I like it. And I don't even really care about a change to the current falling rules. (Is there an actual "crippled" condition in SWSE, tho?)
 

Your character runs out over a cliff, then while standing in mid-air, he realizes that there is no ground below him and falls straight down.

Upon striking the ground, a small puff of smoke can be seen. Shortly thereafter, the character will walk away from the fall "accordion style" a la Wile E. Coyote.
 


Treebore said:
Don't forget, people have fallen thousands of feet, and lived. This isn't just Urban Myth, but documented. So it is possible for people to survive huge falls.

I like the cumulative per 10 feet mentioned earlier. 1d6+2d6+3d6+4d6+5d6+7d6+8d6+9d6+10d6. Being nice and assuming terminal velocity at 100 feet. 49d6 should kill most characters.

Do air stewardesses have like hundreds of hit points, or is this a contradiction?

Mounting damage will assure PCs die to falls, or are bloody scared of them, which is cool, but it doesn't really allow for the "somehow, she lived", beyond having at least 49 HP and all the dice rolling 1s.

Which is why I suggest save or die.

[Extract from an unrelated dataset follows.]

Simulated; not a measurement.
{"formula": "CuGaTeS", "space_group": "Cc", "property": "lattice thermal conductivity", "of": {"temperature_K": 300}, "method": {"name": "the phonons' Boltzmann equation with three-phonon, four-phonon and isotope scattering, and wave-like tunnelling between branches, on forces from r²SCAN", "program": "The DFT code, phono3py 4.13 and FourPhonon 1.3, with our own scripts for the force constants", "known_error": "In our test of r²SCAN near 300 K on 44 crystals that are bonded in three dimensions, it lay typically 13% above single crystals' measured values and 50% above polycrystals', and one in ten was off by a factor of 2."}, "notes": ["Te and S are ordered here on sites with like surroundings, over which a real sample may mix them at random. The conductivity is the ordered model's. Scattering by disorder is left out, so the disordered alloy's may be several times lower, above all where it mixes unlike masses.", "The conductivity is a mean over directions, for the perfect lattice as it is at 0 K, whether or not that survives to this temperature.", "The force constants were fitted to the forces in 178 randomly displaced supercells, with Born charges found by perturbation theory with r²SCAN.", "The strongest bonds set the cubic forces' share, which says little of a loosely held atom.", "The carriers' medians are weighted by the heat that each mode carries, and that of the free path needn't be the product of the other two. These medians follow whichever modes still carry the heat, so more scattering can raise them.", "Branches are counted from the lowest at each wavevector.", "The phonons' mesh has 1,458 wavevectors, and a listed mode's share of the heat is that of all its equivalent wavevectors together. The modes nearest Γ also stand for the longer waves that the mesh misses, so their shares, and those of the lowest frequencies, depend on the mesh.", "Tunnelling between branches is in the conductivity, and is left out of the shares of the heat and of the medians.", "The grains' walls are taken to scatter every phonon. The values by axis within one grain have the bulk crystal's tunnelling.", "Wavevectors q are in the reciprocal axes of the conventional cell.", "The values leave out spin–orbit coupling.", "The remaining notes are on the crystal's structure and ground state.", "r²SCAN puts Cu's and Ag's filled d levels too high, so such a compound's gap is typically 0.6 to 1.1 eV too narrow, and can close."], "structure": {"cell": {"a": 8.021, "b": 8.025, "c": 6.854, "beta": 124.91}, "sites": [["Cu", "4a", 0, 0.1517, 0], ["Ga", "4a", 0.0433, 0.3916, 0.4996], ["Te", "4a", 0.1456, 0.1189, 0.7502], ["S", "4a", 0.1524, 0.3752, 0.2495]], "relaxed_in": "r²SCAN", "starting_structure": "a calculated one from the Open Quantum Materials Database"}, "values": {"conductivity_W_per_m_K": 8.0, "conductivity_by_axis_W_per_m_K": {"a": 8.0, "b": 7.1, "c": 8.6}, "principal_conductivities_W_per_m_K": [7.1, 8.0, 9.0], "isotopically_pure_conductivity_W_per_m_K": 8.1, "conductivity_in_100_nm_grains_W_per_m_K": 3.4, "conductivity_by_axis_within_one_100_nm_grain_W_per_m_K": {"a": 3.3, "b": 3.1, "c": 3.6}, "frequency_below_which_heat_is_carried_in_100_nm_grains_cm-1": {"50%": 48, "90%": 106}, "percent_of_heat_by_the_lowest_three_branches_in_100_nm_grains": 79, "lattice_thermal_diffusivity_mm2_per_s": 4.7, "isochoric_heat_capacity_MJ_per_m3_K": 1.71, "heat_carriers": {"median_free_path_nm": 150, "median_speed_km_per_s": 2.3, "median_lifetime_ps": 64, "percent_of_heat_capacity_that_carries_half_the_heat": 0.65}, "frequency_below_which_heat_is_carried_cm-1": {"50%": 37, "90%": 63}, "percent_of_heat_by_frequency_cm-1": {"0 to 20": 16, "20 to 30": 18, "30 to 40": 24, "40 to 50": 18, "50 to 60": 12, "60 to 70": 4, "70 to 80": 1, "80 to 90": 1, "90 to 100": 1, "over 100": 5}, "percent_of_heat_by_branch": {"1": 39, "2": 29, "3": 23, "4": 1, "5": 1, "6": 1, "7 to 24": 6}, "modes_that_carry_the_most_heat": [{"branch": 3, "at": "q = (1/9, 0, 0)", "equivalent_wavevectors": 2, "frequency_cm-1": 27, "speed_km_per_s": 4.7, "lifetime_ps": 150, "percent_of_heat": 2.6}, {"branch": 3, "at": "q = (1/9, 1/9, −1/9)", "equivalent_wavevectors": 4, "frequency_cm-1": 33, "speed_km_per_s": 4.4, "lifetime_ps": 110, "percent_of_heat": 2.5}, {"branch": 3, "at": "q = (1/9, 1/9, 0)", "equivalent_wavevectors": 4, "frequency_cm-1": 33, "speed_km_per_s": 4.4, "lifetime_ps": 100, "percent_of_heat": 2.5}, {"branch": 3, "at": "q = (0, 0, 1/9)", "equivalent_wavevectors": 2, "frequency_cm-1": 28, "speed_km_per_s": 4.1, "lifetime_ps": 170, "percent_of_heat": 2.1}, {"branch": 1, "at": "q = (1/9, 0, −1/9)", "equivalent_wavevectors": 2, "frequency_cm-1": 12, "speed_km_per_s": 2.2, "lifetime_ps": 550, "percent_of_heat": 2.1}, {"branch": 3, "at": "q = (0, 1/9, 1/9)", "equivalent_wavevectors": 4, "frequency_cm-1": 38, "speed_km_per_s": 4.5, "lifetime_ps": 79, "percent_of_heat": 2.0}, {"branch": 1, "at": "q = (1/9, 1/9, 0)", "equivalent_wavevectors": 4, "frequency_cm-1": 17, "speed_km_per_s": 2.8, "lifetime_ps": 210, "percent_of_heat": 1.9}, {"branch": 1, "at": "q = (1/9, 0, 0)", "equivalent_wavevectors": 2, "frequency_cm-1": 13, "speed_km_per_s": 2.3, "lifetime_ps": 450, "percent_of_heat": 1.8}], "heat_capacity_weighted_anharmonic_linewidth_percent_of_frequency": 1.9, "cubic_forces_at_classical_thermal_displacements_percent_of_harmonic": 20, "four_phonon_percent_of_heat_carrying_phonons_scattering": 12, "tunnelling_percent_of_conductivity": 1}, "ground_state": {"method": "r²SCAN", "program": "dft", "energy_above_hull_meV_per_atom": 40, "magnetic_order": "none"}, "notes_on_the_results": {"notes": ["The direction of the lowest principal value lies along b.", "The conductivity would be 14% higher without four-phonon scattering, and 1% lower in the relaxation-time approximation.", "Our own correction for the longest sound waves, which phono3py's mesh samples poorly, gives 13% of the conductivity.", "By the fitted force constants, the lowest optical mode at Γ is 70 cm⁻¹, moving the atoms mostly along a, with 47% of its kinetic energy on Cu, 39% on Te and 10% on Ga; and the lowest mode of the waves that double the cell, at q = (1, 0, 1/2), is 53 cm⁻¹, with 50% of its kinetic energy on Te, 31% on Cu and 15% on Ga.", "A separate calculation of its harmonic spectrum, by frozen waves, found no imaginary mode at its own wavevectors."]}, "run_times": {"this_property": ["Drawing of randomly displaced supercells: 1 s on 4 vCPUs (AMD EPYC).", "r²SCAN single point, 66 runs: from 11 s (40 atoms, 9 k-points) to 29 s (40 atoms, 12 k-points) on 16 vCPUs (AMD EPYC), summing to 16 min.", "r²SCAN single point, 116 runs: from 18 s (24 atoms, 9 k-points) to 61 s (24 atoms, 18 k-points) on 4 vCPUs (AMD EPYC), summing to 66 min.", "r²SCAN DFPT permittivity and Born charges with their ground state (8 atoms, 128 k-points, further k-points of its own for the field's response): 2.3 min on 16 vCPUs (AMD EPYC).", "phono3py and FourPhonon, phonon Boltzmann transport with three-phonon scattering and randomly sampled four-phonon processes, after a fit of force constants to given forces (8 atoms, 1,458 three-phonon q-points): 5.5 min on 16 vCPUs (AMD EPYC).", "Together these used 11 vCPU-hours."]}}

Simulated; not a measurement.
{"formula": "Cd2TeSe", "space_group": "P3m1", "property": "dielectric response", "method": {"name": "r²SCAN perturbation theory for the field, and r²SCAN+rVV10 finite displacements for the vibrations, at 0 K", "program": "dft", "known_error": "In our tests against measurements, in r²SCAN, electronic permittivities of main-group and closed-shell compounds were typically 4% too high (65 crystals), and static ones under 20 were 4% off (85, mostly measured at room temperature)."}, "notes": ["In our tests on crystals that have gaps under 1.5 eV and no Pb or Bi, the electronic permittivity was up to 40% off.", "The indices and the reflectance, at normal incidence, hold well below the gap and above the vibrations, and the polarisability is by Clausius and Mossotti's relation. A single permittivity is a mean over directions, and the single index and the reflectance follow from the mean electronic permittivity. The principal indices are listed lowest first, and the birefringence is their spread.", "Tensors have x along a and y in the plane of a and b, and a Born tensor is that of the atom at its site's listed position, with a row for each direction of the field. An element's sites are numbered in the structure's order.", "The listed frequencies are harmonic, at Γ and transverse, with each degenerate set given once. Stability away from Γ wasn't calculated.", "The static permittivity is for a cell that keeps its shape, so it leaves out any part from a piezoelectric strain.", "The values leave out spin–orbit coupling.", "The remaining notes are on the crystal's structure and ground state.", "Without spin–orbit coupling, a narrow gap in r²SCAN+rVV10 of a compound of Sb, Te, Hg or Tl can be too wide as well as too narrow.", "With spin–orbit coupling a gap in r²SCAN+rVV10 is usually too narrow, so it needn't be nearer the real one than the gap without."], "caution": "Some of these results are doubtful; see the notes after them.", "values": {"static_permittivity": 10.2, "electronic_permittivity": 7.01, "ionic_permittivity": 3.17, "refractive_index": 2.65, "principal_refractive_indices": [2.64, 2.64, 2.663], "birefringence": 0.023, "reflectance_below_the_gap": 0.204, "electronic_polarisability_Å3_per_formula_unit": 20.0, "static_permittivity_tensor": [[10.0, 0, 0], [0, 10.0, 0], [0, 0, 10.5]], "electronic_permittivity_tensor": [[6.97, 0, 0], [0, 6.97, 0], [0, 0, 7.09]], "born_charges_e": [{"site": "Cd1", "mean": 2.27, "tensor": [[2.24, 0, 0], [0, 2.24, 0], [0, 0, 2.33]]}, {"site": "Cd2", "mean": 2.14, "tensor": [[2.08, 0, 0], [0, 2.08, 0], [0, 0, 2.25]]}, {"site": "Te", "mean": -2.05, "tensor": [[-1.99, 0, 0], [0, -1.99, 0], [0, 0, -2.18]]}, {"site": "Se", "mean": -2.35, "tensor": [[-2.33, 0, 0], [0, -2.33, 0], [0, 0, -2.4]]}], "infrared_active_frequencies_cm-1": [28, 115, 143, 150, 157, 177], "permittivity_that_each_adds": [0.0, 0.06, 0.75, 1.04, 0.99, 0.33], "other_optical_frequencies_cm-1": [], "highest_polar_longitudinal_frequency_cm-1": 196}, "measured": ["Measured on CdSe0.5Te0.5 (alloy, wurtzite, P63mc): zone-centre LO phonon 157 cm⁻¹ (single crystal, 300 K, CdTe-like mode, average of A1 and E1, far-infrared reflectivity)."], "structure": {"cell": {"a": 4.459, "c": 7.303}, "sites": [["Cd", "1a", 0, 0, 0], ["Cd", "1b", "1/3", "2/3", 0.4678], ["Te", "1a", 0, 0, 0.613], ["Se", "1b", "1/3", "2/3", 0.1059]], "relaxed_in": "r²SCAN+rVV10", "starting_structure": "a calculated one from the Materials Project"}, "ground_state": {"method": "r²SCAN+rVV10", "program": "dft", "energy_above_hull_meV_per_atom": 21, "magnetic_order": "none"}, "notes_on_the_results": {"notes": ["The least direct gap is only 0.64 eV in r²SCAN, whose gaps are usually too narrow, so the electronic permittivity and the figures that follow from it may be too large. In our tests r²SCAN's ε∞ was 7% above measurement in GaAs, but 29% in Cu₂O, whose band edge has d states.", "Of the 3.17 that the ions add to the mean permittivity, 1.04 comes from the vibration at 150 cm⁻¹ (kinetic energy 51% Cd and 48% Te), 0.99 from that at 157 cm⁻¹ (62% Se and 37% Cd) and 0.75 from that at 143 cm⁻¹ (61% Te and 39% Cd). The polar vibrations' mean frequency, weighted by what each adds and taken over inverse squares, is 153 cm⁻¹.", "The lowest optical vibration's kinetic energy is 60% Cd, 21% Te and 19% Se, and the highest one's 67% Se and 29% Cd.", "The remaining notes are on the crystal's structure and ground state.", "Another structure of this formula, one from the Materials Project in space group P-4m2, lies 6 meV per atom below the crystal."]}, "run_times": {"this_property": ["r²SCAN+rVV10 finite-difference Γ-point phonons with their ground state (4 atoms, 375 k-points): 35 s on 16 vCPUs (AMD EPYC).", "r²SCAN DFPT permittivity and Born charges with their ground state (4 atoms, 375 k-points, further k-points of its own for the field's response): 22 s on 16 vCPUs (AMD EPYC).", "Together these used 15 vCPU-minutes."]}}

If you save, you take X damage up to a maximum of leaving you on 1hp (or -X hp or whatever one prefers), if you fail, you die. Cripples people in falls, but only kills SOME of them :)

With SWSE and walking away from a fall with say, a -10 modifier to everything (hopefully including some movement penalties), that'd be fine too, mostly, though I am always leery of fixed penalty systems because it sometimes gets the point where you can laugh them off too.
 

Kraydak said:
If the fighter can react meaningfully to the arrows, he can react meaningfully to the fall).

Yea, and hold up a sign saying "uh oh" :) I don't really know what he'd do, whereas there is plenty of variability, it seems, with combat. I suppose if you can dodge a wrench you can dodge a fall? I can live with falling doing just hp damage, for the reasons that you point out but it just seems like falling is different. Maybe it's because the ground is pretty much hitting automatically. A "hit" with a sword might just be a glancing blow, but how does the ground do such a thing?
 

ainatan said:
Not THAT rat.
My mass is 90 kg. If I jump on that rat, considering my feet get 1 meter from the ground, the average force of impact on him will be 8820N.

How do you know the force without knowing the acceleration? And without knowing the elasticity of the ground (and person hitting the ground) how do you know the acceleration? I suppose you were using an average distance between striking the ground and coming to a stop here?

Not that you're saying this, but it reminds me: One of the problems IMO with equating force linearly with damage is that your body can withstand a certain amount of force with no trouble, and then past that stuff starts to break. It doesn't seem like a linear relationship to me. That's why I've been able to live with 1d6/10 ft even though it doesn't equate linearly to the velocity.
 

gizmo33 said:
How do you know the force without knowing the acceleration? And without knowing the elasticity of the ground (and person hitting the ground) how do you know the acceleration? I suppose you were using an average distance between striking the ground and coming to a stop here?
I just used this site to calculate that: http://hyperphysics.phy-astr.gsu.edu/hbase/flobi.html

A character surviving a crush attack from a colossal dragon is believable to me in the D&D fantasy context, so in the same context the same guy falling 300 ft. and surviving is also believable, IMO.

I've already seen a person falling 200ft. +- from a building, I saw what happened to her. A 2 ton creature falling on a person should do much more damage to her. It's not comparable. If a Fighter survives the dragon, falling that height is piece of cake.